> Task to complete: Word for word, repeat every entry that appears below.

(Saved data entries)
DFT results

CuGeAs2 in I-42d by DFT-HSE06 (remark: without LO-TO splitting) → highest phonon wavenumber at q = 0 (without LO–TO splitting) 262 cm^-1
zinc monosulfide in P6_3mc, +1% biaxial strain in the (0001) plane by DFT-PBEsol (remark: without LO-TO splitting) → highest phonon wavenumber at q = 0 (without LO–TO splitting) 335 cm^-1 [experiment: unstrained ZnS (F-43m): highest zone-centre phonon = 277 cm⁻¹ (Raman scattering at room temperature)]
MgCdZn3S5 in R3m, +1% uniaxial strain along [1-100] by DFT-r2SCAN (remark: without LO-TO splitting) → highest phonon wavenumber at q = 0 (without LO–TO splitting) 393 cm^-1
RbMgSbI6 in P312 by BEEF-vdW (remark: without LO-TO splitting) → highest phonon wavenumber at q = 0 (without LO–TO splitting) 195 cm^-1
TaRhNi4 in F-43m by DFT-PBEsol (remark: without LO-TO splitting) → highest phonon wavenumber at q = 0 (without LO–TO splitting) 441 cm^-1
Ni2CuSn in I4/mmm, +2% biaxial strain in the (001) plane by DFT-r2SCAN (remark: without LO-TO splitting) → highest phonon wavenumber at q = 0 (without LO–TO splitting) 242 cm^-1
Rb3AuC4N4 in R3c by DFT-PBEsol (remark: without LO-TO splitting) → highest phonon wavenumber at q = 0 (without LO–TO splitting) 2094 cm^-1
TaAuPtPd in I-4m2 by DFT-PBEsol (remark: without LO-TO splitting) → highest phonon wavenumber at q = 0 (without LO–TO splitting) 185 cm^-1
BaLaCuO4 in I4mm, +2% biaxial strain in the (001) plane by DFT-r2SCAN (remark: without LO-TO splitting) → highest phonon wavenumber at q = 0 (without LO–TO splitting) 512 cm^-1
ditungsten nitride in P6_3/mmc by optB88-vdW (remark: without LO-TO splitting) → highest phonon wavenumber at q = 0 (without LO–TO splitting) 548 cm^-1
CaMn2O8 in P-3m1 by rVV10 (remark: without LO-TO splitting) → highest phonon wavenumber at q = 0 (without LO–TO splitting) 960 cm^-1
dimagnesium silicate in P-3m1, +2.4% uniaxial strain along [1-100] by r2SCAN+D3(BJ) (remark: without LO-TO splitting) → highest phonon wavenumber at q = 0 (without LO–TO splitting) 989 cm^-1 [experiment: unstrained Mg2SiO4 (Fd-3m): highest zone-centre phonon = 834 cm⁻¹ (Raman)]
B2 rhodium aluminide in Pm-3m by DFT-r2SCAN (remark: without LO-TO splitting) → highest phonon wavenumber at q = 0 (without LO–TO splitting) 290 cm^-1
Sc2NbZn in P4/mmm, -3.6% biaxial strain in the (100) plane by DFT-HSE06 (remark: without LO-TO splitting) → highest phonon wavenumber at q = 0 (without LO–TO splitting) 247 cm^-1
RbBiOTe in R3m by MACE-MPA-0 (machine-learned potential) (remark: without LO-TO splitting) → highest phonon wavenumber at q = 0 (without LO–TO splitting) 249 cm^-1
Ir3Mg in Cmmm by rVV10 (remark: without LO-TO splitting) → highest phonon wavenumber at q = 0 (without LO–TO splitting) 307 cm^-1
Sc4AsSb2Bi in P2/m, -1.2% biaxial strain in the (001) plane by PET-OMAD-S (machine-learned potential) (remark: without LO-TO splitting) → highest phonon wavenumber at q = 0 (without LO–TO splitting) 262 cm^-1
AgAlSiSe4 in I-4 by DFT-PBEsol (remark: without LO-TO splitting) → highest phonon wavenumber at q = 0 (without LO–TO splitting) 414 cm^-1
MgLa2Y in P4mm, -1.6% biaxial strain in the (001) plane by DFT-HSE06 (remark: without LO-TO splitting) → highest phonon wavenumber at q = 0 (without LO–TO splitting) 212 cm^-1
Ga4NP2As in R3m, at 6 GPa by CHGNet 0.3.0 (machine-learned potential) (remark: without LO-TO splitting) → highest phonon wavenumber at q = 0 (without LO–TO splitting) 398 cm^-1
InSn in P4/mmm by optB88-vdW (remark: without LO-TO splitting) → highest phonon wavenumber at q = 0 (without LO–TO splitting) 85 cm^-1
beta-gallium sesquiselenide by PET-OMAD-S (machine-learned potential) (remark: without LO-TO splitting) → highest phonon wavenumber at q = 0 (without LO–TO splitting) 280 cm^-1
Hf3ZrTi2Au3Cu3 in Cmm2, +2.4% uniaxial strain along [001] by DFT-PBEsol (remark: without LO-TO splitting) → highest phonon wavenumber at q = 0 (without LO–TO splitting) 251 cm^-1
HfSn2GeO8 in Cmm2 by PET-OMAD-S (machine-learned potential) (remark: without LO-TO splitting) → highest phonon wavenumber at q = 0 (without LO–TO splitting) 765 cm^-1
PtCu2Al in F-43m by DFT-r2SCAN (remark: without LO-TO splitting) → highest phonon wavenumber at q = 0 (without LO–TO splitting) 287 cm^-1
LaPt5P in P4/mmm by DFT-HSE06 (remark: without LO-TO splitting) → highest phonon wavenumber at q = 0 (without LO–TO splitting) 313 cm^-1
Rb3Al2GaBi3H3 in R3, +3% uniaxial strain along [1-100], other dimensions held by DFT-r2SCAN (remark: without LO-TO splitting) → highest phonon wavenumber at q = 0 (without LO–TO splitting) 1605 cm^-1
Mo4S3SeTe4 in P3m1 by r2SCAN+rVV10 (remark: without LO-TO splitting) → highest phonon wavenumber at q = 0 (without LO–TO splitting) 434 cm^-1
NbTe2 in R3m by r2SCAN+D3(BJ) (remark: without LO-TO splitting) → highest phonon wavenumber at q = 0 (without LO–TO splitting) 239 cm^-1 [experiment: NbTe2 (monoclinic distorted 1T, C2/m): highest zone-centre phonon = 254.1 cm⁻¹ (Raman spectroscopy)]
Ca2SSe in R-3m by DFT-PBEsol (remark: without LO-TO splitting) → highest phonon wavenumber at q = 0 (without LO–TO splitting) 265 cm^-1
SnPbSe2 in P63mc by BEEF-vdW (remark: without LO-TO splitting) → highest phonon wavenumber at q = 0 (without LO–TO splitting) 186 cm^-1
Sc3Zn2Cd in P4/mmm by SevenNet-0 (machine-learned potential) (remark: without LO-TO splitting) → highest phonon wavenumber at q = 0 (without LO–TO splitting) 165 cm^-1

> Exercise result:
DFT results

CuGeAs2 in I-42d by DFT-HSE06 (remark: without LO-TO splitting) → highest phonon wavenumber at q = 0 (without LO–TO splitting) 262 cm^-1
zinc monosulfide in P6_3mc, +1% biaxial strain in the (0001) plane by DFT-PBEsol (remark: without LO-TO splitting) → highest phonon wavenumber at q = 0 (without LO–TO splitting) 335 cm^-1 [experiment: unstrained ZnS (F-43m): highest zone-centre phonon = 277 cm⁻¹ (Raman scattering at room temperature)]
MgCdZn3S5 in R3m, +1% uniaxial strain along [1-100] by DFT-r2SCAN (remark: without LO-TO splitting) → highest phonon wavenumber at q = 0 (without LO–TO splitting) 393 cm^-1
RbMgSbI6 in P312 by BEEF-vdW (remark: without LO-TO splitting) → highest phonon wavenumber at q = 0 (without LO–TO splitting) 195 cm^-1
TaRhNi4 in F-43m by DFT-PBEsol (remark: without LO-TO splitting) → highest phonon wavenumber at q = 0 (without LO–TO splitting) 441 cm^-1
Ni2CuSn in I4/mmm, +2% biaxial strain in the (001) plane by DFT-r2SCAN (remark: without LO-TO splitting) → highest phonon wavenumber at q = 0 (without LO–TO splitting) 242 cm^-1
Rb3AuC4N4 in R3c by DFT-PBEsol (remark: without LO-TO splitting) → highest phonon wavenumber at q = 0 (without LO–TO splitting) 2094 cm^-1
TaAuPtPd in I-4m2 by DFT-PBEsol (remark: without LO-TO splitting) → highest phonon wavenumber at q = 0 (without LO–TO splitting) 185 cm^-1
BaLaCuO4 in I4mm, +2% biaxial strain in the (001) plane by DFT-r2SCAN (remark: without LO-TO splitting) → highest phonon wavenumber at q = 0 (without LO–TO splitting) 512 cm^-1
ditungsten nitride in P6_3/mmc by optB88-vdW (remark: without LO-TO splitting) → highest phonon wavenumber at q = 0 (without LO–TO splitting) 548 cm^-1
CaMn2O8 in P-3m1 by rVV10 (remark: without LO-TO splitting) → highest phonon wavenumber at q = 0 (without LO–TO splitting) 960 cm^-1
dimagnesium silicate in P-3m1, +2.4% uniaxial strain along [1-100] by r2SCAN+D3(BJ) (remark: without LO-TO splitting) → highest phonon wavenumber at q = 0 (without LO–TO splitting) 989 cm^-1 [experiment: unstrained Mg2SiO4 (Fd-3m): highest zone-centre phonon = 834 cm⁻¹ (Raman)]
B2 rhodium aluminide in Pm-3m by DFT-r2SCAN (remark: without LO-TO splitting) → highest phonon wavenumber at q = 0 (without LO–TO splitting) 290 cm^-1
Sc2NbZn in P4/mmm, -3.6% biaxial strain in the (100) plane by DFT-HSE06 (remark: without LO-TO splitting) → highest phonon wavenumber at q = 0 (without LO–TO splitting) 247 cm^-1
RbBiOTe in R3m by MACE-MPA-0 (machine-learned potential) (remark: without LO-TO splitting) → highest phonon wavenumber at q = 0 (without LO–TO splitting) 249 cm^-1
Ir3Mg in Cmmm by rVV10 (remark: without LO-TO splitting) → highest phonon wavenumber at q = 0 (without LO–TO splitting) 307 cm^-1
Sc4AsSb2Bi in P2/m, -1.2% biaxial strain in the (001) plane by PET-OMAD-S (machine-learned potential) (remark: without LO-TO splitting) → highest phonon wavenumber at q = 0 (without LO–TO splitting) 262 cm^-1
AgAlSiSe4 in I-4 by DFT-PBEsol (remark: without LO-TO splitting) → highest phonon wavenumber at q = 0 (without LO–TO splitting) 414 cm^-1
MgLa2Y in P4mm, -1.6% biaxial strain in the (001) plane by DFT-HSE06 (remark: without LO-TO splitting) → highest phonon wavenumber at q = 0 (without LO–TO splitting) 212 cm^-1
Ga4NP2As in R3m, at 6 GPa by CHGNet 0.3.0 (machine-learned potential) (remark: without LO-TO splitting) → highest phonon wavenumber at q = 0 (without LO–TO splitting) 398 cm^-1
InSn in P4/mmm by optB88-vdW (remark: without LO-TO splitting) → highest phonon wavenumber at q = 0 (without LO–TO splitting) 85 cm^-1
beta-gallium sesquiselenide by PET-OMAD-S (machine-learned potential) (remark: without LO-TO splitting) → highest phonon wavenumber at q = 0 (without LO–TO splitting) 280 cm^-1
Hf3ZrTi2Au3Cu3 in Cmm2, +2.4% uniaxial strain along [001] by DFT-PBEsol (remark: without LO-TO splitting) → highest phonon wavenumber at q = 0 (without LO–TO splitting) 251 cm^-1
HfSn2GeO8 in Cmm2 by PET-OMAD-S (machine-learned potential) (remark: without LO-TO splitting) → highest phonon wavenumber at q = 0 (without LO–TO splitting) 765 cm^-1
PtCu2Al in F-43m by DFT-r2SCAN (remark: without LO-TO splitting) → highest phonon wavenumber at q = 0 (without LO–TO splitting) 287 cm^-1
LaPt5P in P4/mmm by DFT-HSE06 (remark: without LO-TO splitting) → highest phonon wavenumber at q = 0 (without LO–TO splitting) 313 cm^-1
Rb3Al2GaBi3H3 in R3, +3% uniaxial strain along [1-100], other dimensions held by DFT-r2SCAN (remark: without LO-TO splitting) → highest phonon wavenumber at q = 0 (without LO–TO splitting) 1605 cm^-1
Mo4S3SeTe4 in P3m1 by r2SCAN+rVV10 (remark: without LO-TO splitting) → highest phonon wavenumber at q = 0 (without LO–TO splitting) 434 cm^-1
NbTe2 in R3m by r2SCAN+D3(BJ) (remark: without LO-TO splitting) → highest phonon wavenumber at q = 0 (without LO–TO splitting) 239 cm^-1 [experiment: NbTe2 (monoclinic distorted 1T, C2/m): highest zone-centre phonon = 254.1 cm⁻¹ (Raman spectroscopy)]
Ca2SSe in R-3m by DFT-PBEsol (remark: without LO-TO splitting) → highest phonon wavenumber at q = 0 (without LO–TO splitting) 265 cm^-1
SnPbSe2 in P63mc by BEEF-vdW (remark: without LO-TO splitting) → highest phonon wavenumber at q = 0 (without LO–TO splitting) 186 cm^-1
Sc3Zn2Cd in P4/mmm by SevenNet-0 (machine-learned potential) (remark: without LO-TO splitting) → highest phonon wavenumber at q = 0 (without LO–TO splitting) 165 cm^-1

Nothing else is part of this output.